Problem/Motivation
When uploading files with accented or special characters in their filenames (e.g., Mönchengladbach.png), Drupal produces unexpected transliterations. Example:
- Original filename: Mönchengladbach.png
- After upload (with transliteration enabled): Monchengladbach.png
In a properly configured German environment, the expected transliteration would be Moenchengladbach.png.
The root problem persists even with transliteration enabled, because filenames provided by PHP during upload may already be normalized to Unicode NFD (decomposed characters). In decomposed form, "ö" is stored as "o" plus a combining accent character.
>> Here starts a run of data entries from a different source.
Surrogate-model predictions for real and hypothetical materials (not simulated directly):

[an ML model of a dielectric-dependent hybrid + SOC] Ca0.5Pb0.5Zr0.5Sn0.5O3/BaTi0.25Ge0.75O3 heterojunction on a (001) Ba0.5Sr0.5Hf0.25Sn0.75O3 substrate (remark: this method failed a lab check): VBO (Ca0.5Pb0.5Zr0.5Sn0.5O3 − BaTi0.25Ge0.75O3) = 0.7 eV
[ML-DFT (r2SCAN)] As2RhSr (I4/mmm): plasma energy = 4.6 eV
[ML-r2SCAN+rVV10 with HSE06 band edges] HfSiO4 (100)/CdTe (110) interface: VBO (HfSiO4 − CdTe) = -3.5 eV
[ML-DFT (r2SCAN)] InMg3N3 (R3m): hole effective mass m_p* = 1.9 m_0
[ML-r2SCAN+rVV10] H26N20O16V2 (100) (P-1): surface energy per unit area = 0.2 J/m2
[ML-PBE0] HfO4Pb (I4_1/a): optical permittivity ε_opt = 5.2
[ML-DFT (r2SCAN)] Ni0.72Ti0.21Cr0.07 amorphous alloy (remark: a learned potential made the glass): density = 7.8 g cm⁻³
[ML-r2SCAN+D3] a-As0.47Se0.45Si0.08 (remark: a learned potential made the glass): predicted band gap excluding tail states = 1.7 eV
[ML-DFT (r2SCAN)] H in the Cu matrix (T = 900 K): segregation free energy at grain boundaries (ΔF_seg) = -0.2 eV
[ML-optB86b-vdW] Ba3PdRu3Sn7 (R-3m): ΔE_f = -0.4 eV atom⁻¹
[ML-r2SCAN+rVV10 with HSE06 band edges] Sn (100)/TiNiSn (110) contact (remark: this method failed a lab check): n-type SBH = 0.0 eV
[ML-PBEsol + SOC] Ge8La4ReRu7 (I4/mmm): room-temperature resistivity = 45 μΩ-cm
[ML-DFT (r2SCAN)] TaFe2Ag8 (C2/m): plasma energy = 3.4 eV
[ML-r2SCAN+rVV10 with HSE06 band edges] I4/mmm Hf3Te2(001) on R-3 Ba2BiSbO6(0001) (remark: this method failed a lab check): n-type SBH = 2.2 eV
[ML-DFT (r2SCAN)] amorphous SiO2/HfO2 with an oxide layer of 75% Ge and 25% Al (remark: a learned potential made the glass; this method failed a lab check; the HfO2 is largely crystalline): change in threshold voltage = 0.02 V
[ML-r2SCAN0] CaCd2O4Sr (R-3m): predicted bandgap energy = 4.3 eV
[ML-r2SCAN, quasi-harmonic to first order] Ca3Ir3Sb7Si2Zr10 (Pnma): α_V/3 at 300 K (r2SCAN) = 9 10⁻⁶/K
[ML-r2SCAN+rVV10] C20H15AuN2Sn (C2/c): shear modulus G = 4.6 GPa
[ML-DFT (r2SCAN)] CaTi2Ru4O11 (C2/c), neutral O vacancy, O-rich: ΔE_f = 3.8 eV
[ML-r2SCAN with HSE06's shift] amorphous As13Si13Te74 (remark: a learned potential made the glass; this method failed a lab check): predicted optical band gap (Tauc) = 0.8 eV
[ML-r2SCAN with HSE06 band edges] YB2 contact to CdS (0001) (remark: this method failed a lab check): n-type SBH = -0.2 eV
[ML-r2SCAN with HSE06 band edges] MgAl2O4 (Cmcm), interstitial H, in the growth that favours it most (remark: further charges may be stable): E_form (E_F at midgap) = 2.1 eV
[ML-r2SCAN+U] SnCoRuO6 (P312): average electron effective mass = 2.2 m_0
[an ML model of a dielectric-dependent hybrid + SOC] NaSbO3/PbHfO3 heterojunction on a (001) NdScO3 substrate (remark: this method failed a lab check): CBO (PbHfO3 − NaSbO3) = 1.9 eV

The combining accent is lost or mishandled during processing, leading to incorrect transliteration results.
Steps to reproduce
- Ensure "Transliterate file names on upload" is enabled at:
/admin/config/media/file-system
- Upload a file named Mönchengladbach.png from a macOS machine using Finder or Safari (default NFD normalization applies).
- Inspect the resulting filename in the Drupal system — it becomes Monchengladbach.png instead of the expected Moenchengladbach.png.
Proposed resolution
Enforce Unicode NFC normalization on uploaded filenames before transliteration is applied, for example:
if (class_exists('Normalizer') && !\Normalizer::isNormalized($string, \Normalizer::FORM_C)) {
$string = \Normalizer::normalize($string, \Normalizer::FORM_C);
}
This ensures combining accents are properly merged with base characters, enabling transliteration mappings to work as intended.
Additional Notes
- Tested with Drupal 11, PHP 8.3+
- Verified using macOS Finder, Firefox, and Chrome uploads.
- PHP intl extension is required for reliable Unicode normalization.